My students are sometimes surprised to learn that statutory rights are, with a handful of very minor exceptions, fully arbitrable. That surprise often turns to indignation when they read Justice Scalia’s majority opinion in American Express Co. v. Italian Colors Restaurant, 133 S. Ct. 2304 (2013), and realize that this is true even absent class-wide proceedings. Without aggregative process, of course, the enforcement many statutory rights becomes prohibitively expensive. But Italian Colors makes it clear that individuals still have the right to pursue their statutory claims, even if doing so just doesn’t make a lick of economic sense.
In short, Italian Colors deflated the “effective vindication” doctrine. Civil rights are arbitrable even when people can’t “effectively” vindicate those rights.
But something important might have survived Italian Colors. Or, that’s, at least, what the Second Circuit says in a hot-off-the-presses decision, Gingras v. Think Finance, Inc., 2019 WL 1780951 (April 24, 2019).
In Gingras, borrowers brought a putative class action against individuals and companies involved in an online lending operation owned by the Chippewa Cree Tribe in Montana. The borrowers alleged that the “payday” loans offered by the lender violated Vermont and federal consumer protection laws. Some defendants moved to dismiss on the basis of tribal sovereign immunity, and all defendants moved to compel arbitration under terms of loan agreements.
The loan agreements provided that Chippewa Cree tribal law would govern. Additionally, the arbitral clauses specified that the arbitrator “shall apply Tribal Law” and any arbitral award must “be supported by substantial evidence and must be consistent with [the loan agreement] and Tribal Law.” Chippewa Cree tribal courts were then empowered to set aside the arbitrator’s award if it did not comply with tribal law. Finally, and perhaps most significantly, the agreements provided that they were not “subject to the laws of any state of the United States” and “no other state or federal law or regulation shall apply.”
The tribal sovereign immunity arguments are quite interesting, but obviously beyond the scope of our interest here. Suffice it to say, the Second Circuit held that sovereign immunity was not a bar. The then court when on to hold that the arbitration clauses were not enforceable.
The first, and a sufficient, reason why the arbitration clauses couldn’t be enforced was because they were “designed to avoid federal and state consumer protection laws.” The court went on to clarify that
[b]y applying tribal law only, arbitration . . . appears wholly to foreclose [the plaintiffs] from vindicating rights granted by federal and state law. . . . [T]he just and efficient system of arbitration intended by Congress when it passed the FAA may not play host to this sort of farce.

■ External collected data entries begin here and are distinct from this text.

- BaSi2O5 (space group C2/c), (100) facet, half a plane of O termination above half a plane of SiO, half a plane of SiO, half a plane of O and O: r2SCAN meta-GGA specific surface energy 1.1 J m⁻²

Computed values

Al₃InN₃P in Pm; PET-OMAD-S (machine-learned potential); bulk modulus B0: 136 GPa
HfTiO4 in P2/c; r²SCAN; bulk modulus B0: 200 GPa [experiment: HfTiO4 (columbite-type (alpha-PbO2), disordered cations, Pbcn): bulk modulus 147 GPa (ceramic, 300 K, high-pressure x-ray diffraction)]
ZnPbRb₂F₆ in Fm3̄m; PET-MAD-S 1.6 (machine-learned potential); bulk modulus B0: 59 GPa
YRbTe₂ in R3̄m; PBEsol; bulk modulus B0: 30 GPa
AuPtRhTi in Pmmm; PET-OMAD-S (machine-learned potential); bulk modulus B0: 222 GPa
Ga7As2Sb5 in R3m; PBEsol; bulk modulus B0: 55 GPa
Al5PN2Sb2 in Imm2; PET-OMat-S (machine-learned potential); bulk modulus B0: 85 GPa
Nb8Pd in I4/mmm; MACE-MPA-0 (machine-learned potential); bulk modulus B0: 178 GPa
Sn₂LaMg in P4/mmm; HSE06; bulk modulus B0: 56 GPa
GaIn in P6̄m2; PBEsol; bulk modulus B0: 48 GPa
YNi2Ga in R-3m; SevenNet-l3i5 (machine-learned potential); bulk modulus B0: 100 GPa
AuNiNb₆ in Pm3̄; SevenNet-l3i5 (machine-learned potential); bulk modulus B0: 190 GPa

Although the Second Circuit doesn’t connect all of the doctrinal dots, its animating idea derives from dicta in Italian Colors. There, SCOTUS suggested that an arbitration provision could amount to a substantive waiver of federally protected civil rights if the agreement were to forbid the very assertion of those rights. See Italian Colors, 133 S. Ct. at 2310. Remember, the actual arbitral clause at issue in Italian Colors didn’t forbid assertion of anything. Instead, by waving class-wide proceedings, it just made it stupidly expensive to assert the antitrust rights at issue.
By latching onto this dicta, the Second Circuit joins at least the Fourth and Seventh Circuits. See Hayes v. Delbert Servs. Corp., 811 F.3d 666 (4th Cir. 2016); Jackson v. Payday Fin., LLC, 764 F.3d 765 (7th Cir. 2014). (Liz wrote about Hayes, but she focused on the procedural aspects of the case.)
The Second Circuit also joins at least the spirit, if not the particulars, of California’s jurisprudence on this issue, which looks at five factors to determine if the arbitration of statutory rights would amount to a substantive waiver of them. See, e.g., Ramos v. Superior Court, 28 Cal. App. 5th 1042, 1047 (Ct. App. 2018) (confirming the continuing validity of the California Supreme Court’s watershed decision in Armendariz v. Foundation Health Psychcare Services, Inc., 24 Cal. 4th 83 (2000)). In California, those five factors evaluate process issues to make sure, fundamentally, that arbitration gives rights holders a fair shake. I’m not persuaded that all of these factors can be squared with Italian Colors, but I think that the bigger thematic point is that California courts aren’t willing to completely abandon the effective vindication concept.
Anyway, the Second Circuit’s decision in Gingras also noteworthy because it raises at least one objection to the arbitral process: the arbitration clause was substantively unconscionable because tribal courts were given “unfettered discretion to overturn an arbitrator’s award” and this “effectively insulates the tribe from any adverse award and leaves [the plaintiffs] without a fair chance of prevailing in arbitration.”
In short, Gingras serves as a reminder that employers and commercial parties wanting to include broad arbitration provisions covering statutory rights can’t be cavalier. The effective vindication doctrine may not be what it once was, but it seems like courts aren’t yet ready to give up on the notion that statutory rights holders must be assured some sort of meaningful opportunity to present their claims.